I am a strong woman. There were no tears when I was pulled over by the highway patrol and no frightened hysterics when I came home to find my house had been burglarized. But yet one bad haircut reduced me to a slobbering lunatic, barely able to dial my sister’s number while gasping for air and gripping what remained of my priceless locks. 

I should have known the minute I walked into the small salon and saw her: a woman in a short black skirt, a matching nylon jacket, posing as leather, engrossed in the television. The stuffing poked out of the couch beneath her ample weight and a single plastic chair with its glimmering metal footrest loomed against the back wall. Undeterred, I announced confidently that I had a four o’clock appointment. I was tangled in the web of social decency, forced to trust her with the bottom inch or so of my hair. I just would have to visit a second salon, one with witnesses, for my real cut and style.

I opted to skip the shampooing to speed up the process and as she spritzed my hair I began to relax and chide myself on judging her skills based on appearances. Just because she held her own hair back with a pair of sunglasses in the middle of a gray winter day, surely didn’t mean she had no skills. She began snipping away at the back of my head, making occasional comments in her gruff smokers tone. “You need a few long layers to lighten things up” will echo in my brain for years to come, the death sentence for my mid-back length blanket of curls.

It was like the Tazmanian devil with scissors, but yet it was in slow motion. With each snip another inch of hair fell to the floor as I watched in terrified amazement. Why I didn’t speak up when I first sensed a problem I will never know, but before I could form the words the damage had been done. The front began to curl toward my chin and there was no solace in the back, being six inches longer.  I looked around in terror but found no comfort in the one small boy dripping melted chocolate down his shirt as he watched a cackling talk show through his bangs.

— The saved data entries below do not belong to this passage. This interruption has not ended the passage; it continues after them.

compound, symmetry, theory, remark, theoretical band gap [eV], experiment
SrLa₂O₄, Fd3̄m, DFT-HSE06, -, 5.16, -
Hg2GeSe4, I-42m, an optimally tuned hybrid with spin-orbit coupling, -, 1.41, "Hg2GeSe4 (I-4): band gap = 1.17 eV (powder, UV-vis diffuse reflectance)"
HgAl2SiSb4, I-4, DFT-HSE06, -, 0.74, -
HoCo₃B₂, P6/mmm, DFT-r2SCAN, 4f levels left out, 0.00, -
ScC, C2/c, DFT-r2SCAN, -, 0.00, "ScC (Fm-3m): band gap = 0 eV (a metal, no gap)"
Gd8Sc8W7TeO48, P1, DFT-HSE06, -, 3.37, -
LiBe2AlGe4S8Cl8, C2, DFT-r2SCAN, -, 2.89, -
Ca₂TiO₄, Fd3̄m, DFT-HSE06, -, 5.74, -
HfTaCAs, P6₃mc, DFT-r2SCAN, -, 0.00, -
RbMoSbO₆, P4₁, DFT-HSE06, -, 3.78, -
HgGa₂Te₄, P2₁2₁2₁, G0W0 with spin-orbit coupling, -, 1.23, -
Cu₂ZnGaAlSe₅, P1, DD-RSH-CAM with spin-orbit coupling, -, 2.31, -
TiO₂, C2/m, DFT-HSE06, -, 4.22, "TiO2 (anatase, I41/amd): band gap = 3.2 eV (bulk value)"
Nd₆WO₁₂, R3̄, DFT-HSE06, 4f levels left out, 4.40, -
CuAl₃Se, R3̄m, DFT-PBEsol, -, 0.00, -
LiCuSn2Te3, R3m, DFT-HSE06, -, 0.70, -
PbGeTeSe, Cm, r2SCAN+rVV10, -, 0.54, -
Mg₂Al₃CrS₈, R3̄m, DFT-r2SCAN, -, 1.99, -
Sb₂As, P3̄m1, r2SCAN+rVV10, -, 0.00, -
YBi₇Au₄O₁₈, P1, DFT-HSE06, -, 2.22, -
HfTaC₂, R3̄m, DFT-r2SCAN, -, 0.00, -
Rb4Zn9Sb14, P23, DFT-HSE06, -, 0.00, -
OF2, Aea2, DFT-HSE06, -, 5.56, -
Tl₂AlHf(AsO₄)₃, P2₁3, DFT-HSE06, -, 5.30, -
ZnThN2, P3m1, DFT-HSE06, -, 2.66, -
Zn₃Al, P4/mmm, DFT-r2SCAN, -, 0.00, -
Zn₄GaSbTe₄, R3m, G0W0 with spin-orbit coupling, -, 1.61, -
Ti₂GeO₆, Pnnm, DFT-HSE06, -, 3.27, -
Bi₃SbAs₂, Cmc2₁, DFT-r2SCAN, -, 0.11, -
Cs₂O, P4₂/mnm, DFT-HSE06, -, 1.09, "Cs2O (R-3m): band gap = 2.1 eV (n-type, approximate)"
RbNbO₃, R3m, DD-RSH-CAM with spin-orbit coupling, -, 4.99, -
MgPtSn, F-43m, DFT-PBEsol, -, 0.00, -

Fight or flight—I am only human. I offer to dry it myself and threw her a check as I raced out the door, fighting the urge to scoop up my hair from its halo on the floor and rush it to some emergency hair repair center. I ran my hand through my near-mullet as I pounded up the stairs and into my apartment. Throwing a towel around my shoulders, I jammed my head in the shower with the frantic illusion that it would look fine if only I could put it through the normal routine of wash, gel, dry. Alas, the scissors of death had taken their toll and even Pantene couldn’t save me.

This leads me back to the blithering emotional mass curled around the phone in fetal position. Thank God for sisters, especially those who can see through the phone lines that it doesn’t look nearly as bad as I think it does. It’s only hair, it will grow we decided.

With the confidence of Sampson and my hair in a fluffy poof of a ponytail, I finally pick my chin up, grab my keys and grocery list and headed out the door. Even bad hair cannot conquer this independent woman.